Friday, January 23, 2009
Yesterday Obama issued a series of executive orders that has me and a lot of other liberals quite happy. He moved to close Guantanamo Bay, banned torture, ordered a review of detention policies, and weakened executive privilege. Obama also liberalized FOIA rules and lifted the global gag rule.

Substantively, there are all very good moves, and long overdue. If Obama does nothing more than restore basic civil liberties, I will count his presidency a constructive one. However, the fact that Obama's ascension to the Presidency was required for these policies to be implemented annoys me greatly. With the exception of possible executive privilege requirements, each of these executive orders were essentially legislative acts, not executive ones.

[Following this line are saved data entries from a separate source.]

Q: What does the study of a defect in HSE06 (in r2SCAN+rVV10's lattice) give for Va_S in cinnabar (HgS)?
A: The donor level below the CBM (HSE06) is 1.46 eV and the HSE06-calculated depth of the deepest anion vacancy defect level, measured from the nearer of the VBM and CBM is 0.84 eV.

Q: What does the study of a defect in HSE06 (with r2SCAN's lattice and size correction) give for H_i in Ba3Ge2Te6 (space group R-3c, rhombohedral)?
A: The donor level below the CBM (HSE06) is 0.86 eV, the HSE06 acceptor ionisation energy of the defect, measured from the top of the valence band is 1.10 eV, the deepest defect level from the nearest band edge (HSE06) is 0.86 eV and the HSE06 formation energy of H_i⁺ at the VBM (H2 gas reference) is 0.68 eV.

Q: What does the study of a defect in HSE06 (with r2SCAN's lattice and size correction) give for Cu_La in GaLa2N3 (space group C2/c, monoclinic)?
A: The donor level below the CBM (HSE06) is 1.76 eV, the HSE06 acceptor ionisation energy of the defect, measured from the top of the valence band is 0.87 eV and the deepest defect level from the nearest band edge (HSE06) is 0.87 eV.

Task: estimate the the study of a defect in HSE06 (with r2SCAN+rVV10's lattice and size correction) result for H_i in BeZn2CdTe4 (space group Pmn2_1, orthorhombic).
Answer: donor level below the CBM (HSE06) 1.59 eV, HSE06 acceptor ionisation energy of the defect, measured from the top of the valence band 0.95 eV, deepest defect level from the nearest band edge (HSE06) 0.95 eV and HSE06 formation energy of H_i⁺ at the VBM (H2 gas reference) 1.25 eV

Q: What does the study of a defect in HSE06 (with r2SCAN+rVV10's lattice and size correction) give for H_i in Hg2Cu3I7 (space group C222_1, orthorhombic)?
A: The donor level below the CBM (HSE06) is 0.85 eV, the HSE06 acceptor ionisation energy of the defect, measured from the top of the valence band is 0.85 eV, the deepest defect level from the nearest band edge (HSE06) is 0.85 eV and the HSE06 formation energy of H_i⁺ at the VBM (H2 gas reference) is 1.28 eV.

Task: estimate the the study of a defect in HSE06 (with r2SCAN's lattice and size correction) result for H_i in ordered CuGa0.5Al0.5Te2 (space group I-4, tetragonal).
Answer: donor level below the CBM (HSE06) 1.01 eV, HSE06 acceptor ionisation energy of the defect, measured from the top of the valence band 0.67 eV, deepest defect level from the nearest band edge (HSE06) 0.67 eV and HSE06 formation energy of H_i⁺ at the VBM (H2 gas reference) 1.42 eV

Task: estimate the a hydrogen-like model (on r2SCAN's band mass) result for Hf_Sc in perovskite ScLaO3 (remark: a hydrogen-like estimate).
Answer: donor level below the CBM (HSE06) 0.02 eV and deepest defect level from the nearest band edge (HSE06) 0.02 eV

Q: What does the study of a defect in HSE06 (with r2SCAN's lattice and size correction) give for H_i in TaCu2AgSe4 (space group P-42m, tetragonal)?
A: The donor level below the CBM (HSE06) is 1.29 eV, the HSE06 acceptor ionisation energy of the defect, measured from the top of the valence band is 1.11 eV, the deepest defect level from the nearest band edge (HSE06) is 1.11 eV and the HSE06 formation energy of H_i⁺ at the VBM (H2 gas reference) is 1.34 eV.

Q: What does a hydrogen-like model (on r2SCAN's band mass) give for Va_N in GaZn4Li7N6 (space group C222, orthorhombic) (remark: a hydrogen-like estimate)?
A: The donor level below the CBM (HSE06) is 0.02 eV.

Task: estimate the the study of a defect in HSE06 (with r2SCAN's lattice and size correction) result for S vacancy in LiCuCdGeS4 (space group Pc).
Answer: donor level below the CBM (HSE06) 2.21 eV, HSE06 acceptor ionisation energy of the defect, measured from the top of the valence band 2.44 eV and HSE06-calculated depth of the deepest anion vacancy defect level, measured from the nearer of the VBM and CBM 0.37 eV

Task: estimate the the study of a defect in HSE06 (with r2SCAN's lattice and size correction) result for Va_O in K2NiF4-type SnBa2O4.
Answer: donor level below the CBM (HSE06) 1.60 eV and HSE06-calculated depth of the deepest anion vacancy defect level, measured from the nearer of the VBM and CBM 1.68 eV

Q: What does the study of a defect in HSE06 (with r2SCAN's lattice and size correction) give for interstitial H in LaCu3Se3 (space group Pnma)?
A: The donor level below the CBM (HSE06) is 1.13 eV, the HSE06 acceptor ionisation energy of the defect, measured from the top of the valence band is 0.43 eV, the deepest defect level from the nearest band edge (HSE06) is 0.43 eV and the HSE06 formation energy of H_i⁺ at the VBM (H2 gas reference) is 1.57 eV.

First-principles data

| formula | system | method | remark | result |
|---|---|---|---|---|
| reaction Al(CH3CH(CH2)CH3)2(N(CH3)2)* → Al(CH3CH(CH2)CH3)(N(CH3)2)* + CH3CH(CH2)CH3* on Al-terminated Al3Ta(110) | - | optB88-vdW//rev-vdW-DF2 | the same calculation in rev-vdW-DF2 missed its lab check; the saddle is mainly another motion than the bond's breaking | forward activation barrier from the adsorbed reactant 0.06 eV; ETS relative to the gas-phase reactant -2.07 eV |
| dissociation of adsorbed CH3N(CH3)CH2CHN(CH2)CH3 into adsorbed CH3N(CH3)CH2CHN(CH)CH3 and H on the Al/Co-terminated CoAl(110) surface | - | RPBE//rev-vdW-DF2 | - | forward activation barrier from the adsorbed reactant 0.44 eV |
| *CHCCH → *CHCC + *H over Mo(321) | - | RPBE//rev-vdW-DF2 | - | forward activation barrier from the adsorbed reactant 0.66 eV |
| reaction Al(C2H5)2(EtCp)* → Al(C2H5)2* + (EtCp)* on Al/Ir-terminated IrAl(110) | - | r2SCAN+rVV10//rev-vdW-DF2 | the same calculation in rev-vdW-DF2 missed its lab check | forward activation barrier from the adsorbed reactant 0.81 eV; ETS relative to the gas-phase reactant -3.15 eV |
| dissociation of adsorbed CH3C(CH3)O into adsorbed CH3C(CH2)O and H on the N/Ti-terminated TiN(100) surface | - | rev-vdW-DF2 | this method missed its lab check | forward activation barrier from the adsorbed reactant 0.95 eV; ETS relative to the gas-phase reactant -0.01 eV |
| scission of HCHO* into CH2* and O* on the (100) face of the δ phase of Ni2Si terminated by Ni (axes b < a < c) | - | r2SCAN+rVV10//rev-vdW-DF2 | the same calculation in rev-vdW-DF2 missed its lab check | forward activation barrier from the adsorbed reactant 0.65 eV; ETS relative to the gas-phase reactant -0.65 eV |
| elementary step COH* → OH* + C* on NiSi2(111) with Si termination | - | optB88-vdW//rev-vdW-DF2 | the same calculation in rev-vdW-DF2 missed its lab check | forward activation barrier from the adsorbed reactant 0.62 eV |
| dissociation NiI* → Ni* + I* on Ni/Si-terminated NiSi(111) | - | optB88-vdW//rev-vdW-DF2 | the same calculation in rev-vdW-DF2 missed its lab check | forward activation barrier from the adsorbed reactant 0.43 eV |
| the reaction CH2CH* → C2H2* + H* on Mo/Si-terminated tetragonal MoSi2(110) | - | optB88-vdW//rev-vdW-DF2 | the same calculation in rev-vdW-DF2 missed its lab check | forward activation barrier from the adsorbed reactant 0.37 eV |
| reaction [CH3][N]1[Si]2[N]([CH3])[C]12[CH3]* → cyclo[C(CH3)(NCH3)N(CH3)Si]* on Ir(111) | - | r2SCAN+rVV10//rev-vdW-DF2 | the same calculation in rev-vdW-DF2 missed its lab check; only an estimate, as no saddle converged; further bonds break past the saddle | forward activation barrier from the adsorbed reactant 1.16 eV |
| surface decomposition of SiH2F* to SiHF* + H* on the Si termination of tetragonal-phase WSi2(112) | - | optB88-vdW//rev-vdW-DF2 | the same calculation in rev-vdW-DF2 missed its lab check | forward activation barrier from the adsorbed reactant 0.58 eV |
| reaction SiBr2Cl* → SiBr2* + Cl* on Si-terminated ZrSi2(021) (axes c < a < b) | - | RPBE//rev-vdW-DF2 | the saddle has no imaginary mode on a rigid slab; the surface itself rearranges | forward activation barrier from the adsorbed reactant 0.74 eV |
| dissociation of adsorbed NH3 into adsorbed NH2 and H on the Co/Si-terminated CoSi2(110) surface | - | RPBE//rev-vdW-DF2 | - | forward activation barrier from the adsorbed reactant 1.20 eV; ETS relative to the gas-phase reactant 0.55 eV |
| reaction Ru(acac)2(CO)2* → Ru(CH3C(O)CC(CH3)O)(acac)(CO)2* + H* on Al-terminated RuAl(100) precovered with 1.9 acac per nm² | 1.61 nm² cell, acac: acetylacetonate | r2SCAN+rVV10//rev-vdW-DF2 | the same calculation in rev-vdW-DF2 missed its lab check on clean surfaces' barriers; the barrier may be too high, as the path starts above the reactants' lowest state | forward activation barrier from the adsorbed reactant 0.91 eV |
| the reaction Ta(HCl)(NH2)Cl2* → Ta(NH2)Cl2* + HCl* on N-terminated ε-TaN(10-11) | - | rev-vdW-DF2 | this method missed its lab check; a reactant or product has no intact minimum | forward activation barrier from the adsorbed reactant 0.21 eV |
| reaction Mo(N(CH3)2)(NH3)* → Mo(N(CH3)2)(NH2)* + H* on Mo/N-terminated β-Mo2N(001) | - | r2SCAN+rVV10//rev-vdW-DF2 | the same calculation in rev-vdW-DF2 missed its lab check | forward activation barrier from the adsorbed reactant 0.69 eV |
| dissociation of adsorbed cyclo[CH(O)CH2CH2CHCHCH2CH2CH] into cyclo[CCH2CH2CH(O)CHCH2CH2CH]* and H* on Rh(211) | - | optB88-vdW//rev-vdW-DF2 | the same calculation in rev-vdW-DF2 missed its lab check | forward activation barrier from the adsorbed reactant 0.42 eV |
| the reaction COOH* → CO* + OH* on Si-terminated MnP-type RhSi(011) (axes b < a < c) | - | optB88-vdW//rev-vdW-DF2 | the same calculation in rev-vdW-DF2 missed its lab check; the saddle is mainly another motion than the bond's breaking | forward activation barrier from the adsorbed reactant 0.83 eV |
| SiH4(ads) → SiH3(ads) + H(ads) on TiSi2(111) (C54 phase, Si termination, Si precoverage 8.8 nm⁻²) | surface cell area 1.36 nm² | rev-vdW-DF2 | this method missed its lab check on clean surfaces' barriers | forward activation barrier from the adsorbed reactant 0.93 eV; reverse activation barrier from the separately adsorbed products 1.48 eV; ETS relative to the gas-phase reactant 0.71 eV |
| the reaction CH2CH* → C2H2* + H* on Al/Rh-terminated RhAl(110) | - | rev-vdW-DF2 | this method missed its lab check | forward activation barrier from the adsorbed reactant 0.69 eV |
| PH2_ad → PH_ad + H_ad on IrSi (011) (Si-terminated, axes b < a < c) | - | RPBE//rev-vdW-DF2 | - | forward activation barrier from the adsorbed reactant 0.66 eV |
| reaction RuCp2* → Ru(cyclo[CCHCHCHCH])(Cp)* + H* on Ru(10-11) | - | RPBE//rev-vdW-DF2 | the reactant is unbound in this method, so this means little | forward activation barrier from the adsorbed reactant 0.53 eV |
| dissociation of Co(CO)(NO)* into Co(NO)* and CO* on the Co/Si-terminated CoSi(100) surface precovered with 15.4 Si atoms per nm² | surface cell area 1.17 nm² | rev-vdW-DF2 | this method missed its lab check on clean surfaces' barriers; the surface itself rearranges; the layer rearranges into a higher form than its reference, and a lower one may exist | forward activation barrier from the adsorbed reactant 1.27 eV |
| PF2(a) → PF(a) + F(a) on the Si-terminated (110) face of Mo3Si | - | rev-vdW-DF2 | this method missed its lab check | forward activation barrier from the adsorbed reactant 0.30 eV |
DFT results

According to r²SCAN+SOC, Ca5Ag2Cd (Fmmm) has an electronic DOS in a window of about ±0.4 eV centered on the Fermi energy of 0.663 states/eV per atom. According to hybrid DFT (HSE06), Sc4Ru3Pd (P4/mmm) has an electronic DOS in a window of about ±0.4 eV centered on the Fermi energy of 0.398 states/eV per atom. At the DFT (r2SCAN) level, Fe5Al6 (C2/m) (remark: doubtful: it relaxed to a cell whose proportions differ from the given one's by over 8%) shows an electronic DOS in a window of about ±0.4 eV centered on the Fermi energy of 0.467 states/eV per atom, a spin polarization near EF of -29.14 % and a highest spin magnetic moment among all atomic sites of 2.389 μB. At the BEEF-vdW level, IrRh3Co4Al8 (P4/mmm) shows an electronic DOS in a window of about ±0.4 eV centered on the Fermi energy of 0.372 states/eV per atom, a spin polarization near EF of 13.46 %, a highest spin magnetic moment among all atomic sites of 0.455 μB and a ΔH_mix relative to RhCoAl2 (P4/mmm) and IrCoAl2 (P4/mmm) of 3.792 meV/atom. According to r²SCAN+D3(BJ), Se substituting for Te (6-fold site) in Bi2Te3-type In2Te3 (R-3m) (1 in 21) has an electronic DOS in a window of about ±0.4 eV centered on the Fermi energy of 0.293 states/eV per atom. At the DFT (r2SCAN) level, Zn substituting for Sn in RuSn2 (I4/mcm) (1 in 16) shows an electronic DOS in a window of about ±0.4 eV centered on the Fermi energy of 0.606 states/eV per atom. At the DFT (r2SCAN) level, the neutral Va(Sc) defect (site 2 of 6) in MgSc3N (P1) (30-atom supercell) shows an electronic DOS in a window of about ±0.4 eV centered on the Fermi energy of 0.909 states/eV per atom. At the vdW-DF3-opt2 level, In4Ga2N3As3 (P3m1) shows an electronic DOS in a window of about ±0.4 eV centered on the Fermi energy of 0.151 states/eV per atom. According to DFT-PBEsol, CoCuPt2NiAl5 (Amm2) has an electronic DOS in a window of about ±0.4 eV centered on the Fermi energy of 0.408 states/eV per atom, a spin polarization near EF of -4.21 %, a Hill-averaged shear modulus GH of 42.73 GPa, an isotropic Young's modulus in the Voigt–Reuss–Hill (VRH) scheme of 118.5 GPa, a highest Γ-point phonon frequency of the simulation cell of 360.7 1/cm and a highest spin magnetic moment among all atomic sites of 0.358 μB. According to hybrid DFT (HSE06), Pd5Se2 (C2/c) has an electronic DOS in a window of about ±0.4 eV centered on the Fermi energy of 0.417 states/eV per atom. At the hybrid DFT (HSE06) level, Ga4AlN2As3 (R3m) shows an electronic DOS in a window of about ±0.4 eV centered on the Fermi energy of 0.048 states/eV per atom. According to HSE03, the neutral Va(Pt) defect in YPt2Ge (P63/mmc) (32-atom supercell) has an electronic DOS in a window of about ±0.4 eV centered on the Fermi energy of 0.339 states/eV per atom. At the DFT (r2SCAN) level, a neutral Ge vacancy in Mn2Ni3Ge (R-3m) (24-atom cell) shows an electronic DOS in a window of about ±0.4 eV centered on the Fermi energy of 0.623 states/eV per atom, a spin polarization near EF of -31.39 %, a total spin moment ms of the cell of 37.17 μB and a highest spin magnetic moment among all atomic sites of 4.079 μB. According to DFT (r2SCAN), the Cd(Ga) defect (site 1 of 3) in Ca2Au3InGa4 (P-4m2) (doped with 12.5% cadmium) has an electronic DOS in a window of about ±0.4 eV centered on the Fermi energy of 0.397 states/eV per atom. At the DFT (r2SCAN) level, the O(B) defect (9-fold site) in Ta3B4 (Immm) (on 1 of 20 sublattice sites) shows an electronic DOS in a window of about ±0.4 eV centered on the Fermi energy of 0.252 states/eV per atom. According to DFT (r2SCAN), the Ga(Zn) defect in Y2CuZnAs2O2 (P-4m2) (on 1 of 4 sublattice sites) has an electronic DOS in a window of about ±0.4 eV centered on the Fermi energy of 0.176 states/eV per atom. At the DFT (r2SCAN) level, Ta7Cr (R-3m) shows an electronic DOS in a window of about ±0.4 eV centered on the Fermi energy of 1.200 states/eV per atom. At the HISS level, the Si(Pd) defect (site 1 of 2) in D022 TaPd3 (on 1 of 27 sublattice sites) shows an electronic DOS in a window of about ±0.4 eV centered on the Fermi energy of 0.253 states/eV per atom. At the r²SCAN+D3(BJ) level, the Hf(Ti) defect in Ti2PS2 (R-3m) (on 1 of 14 sublattice sites) shows an electronic DOS in a window of about ±0.4 eV centered on the Fermi energy of 0.417 states/eV per atom. At the hybrid DFT (HSE06) level, the neutral Va(Ag) defect (next to 10 Ag and 2 Rh) in RhAg8 (I4/mmm) (27-atom supercell) shows an electronic DOS in a window of about ±0.4 eV centered on the Fermi energy of 0.337 states/eV per atom. At the DFT-PBEsol level, BaCuO2 (P4/mmm) shows an electronic DOS in a window of about ±0.4 eV centered on the Fermi energy of 0.311 states/eV per atom, a Hill-averaged shear modulus GH of 60.99 GPa, an isotropic Young's modulus in the Voigt–Reuss–Hill (VRH) scheme of 155.0 GPa, an elastic stiffness c11 of 210.1 GPa, an elastic stiffness c12 of 101.6 GPa and an elastic stiffness c13 of 57.95 GPa. At the PBEsol+SOC level, EuBi2O4Cl (P4/mmm) shows an electronic DOS in a window of about ±0.4 eV centered on the Fermi energy of 0.613 states/eV per atom, a highest spin magnetic moment among all atomic sites of 5.956 μB and a largest magnitude of the atomic orbital moment μL of 0.901 μB. At the r²SCAN+SOC level, the Al(Sn) defect (9-fold site) in Y3NiSn5 (P31m) (on 1 of 15 sublattice sites) shows an electronic DOS in a window of about ±0.4 eV centered on the Fermi energy of 0.553 states/eV per atom. At the rVV10 level, the neutral Ge(i) defect in LaGeI (P-3m1) (24-atom supercell) shows an electronic DOS in a window of about ±0.4 eV centered on the Fermi energy of 0.336 states/eV per atom.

They involved fundamental changes in policy rather than the detailed administrative rules executive orders are intended to be.

In short, Obama's recent executive orders are further examples of the monstrous concentration of power in the contemporary presidency, a trend that has continued through Democratic and Republican presidents, Democratic and Republican congresses, divided and unified governments - through every conceivable combination of partisan control.

These policies should have been reversed when the Democrats took control of the Congress in 2007. They had working majorities in both chambers, and policy formulation should rest with the Congress as the legislative branch. But instead we have a pusillanimous Congress that is all to ready to cede the policy initiative to an overweening White House - whatever the partisan coloration.

I'm not saying that I'm not thrilled that Obama is taking his responsibility seriously. I am. But I'd be happier if he took his oath to preserve the Constitution seriously, a document whose essence is the meaningful separation of powers.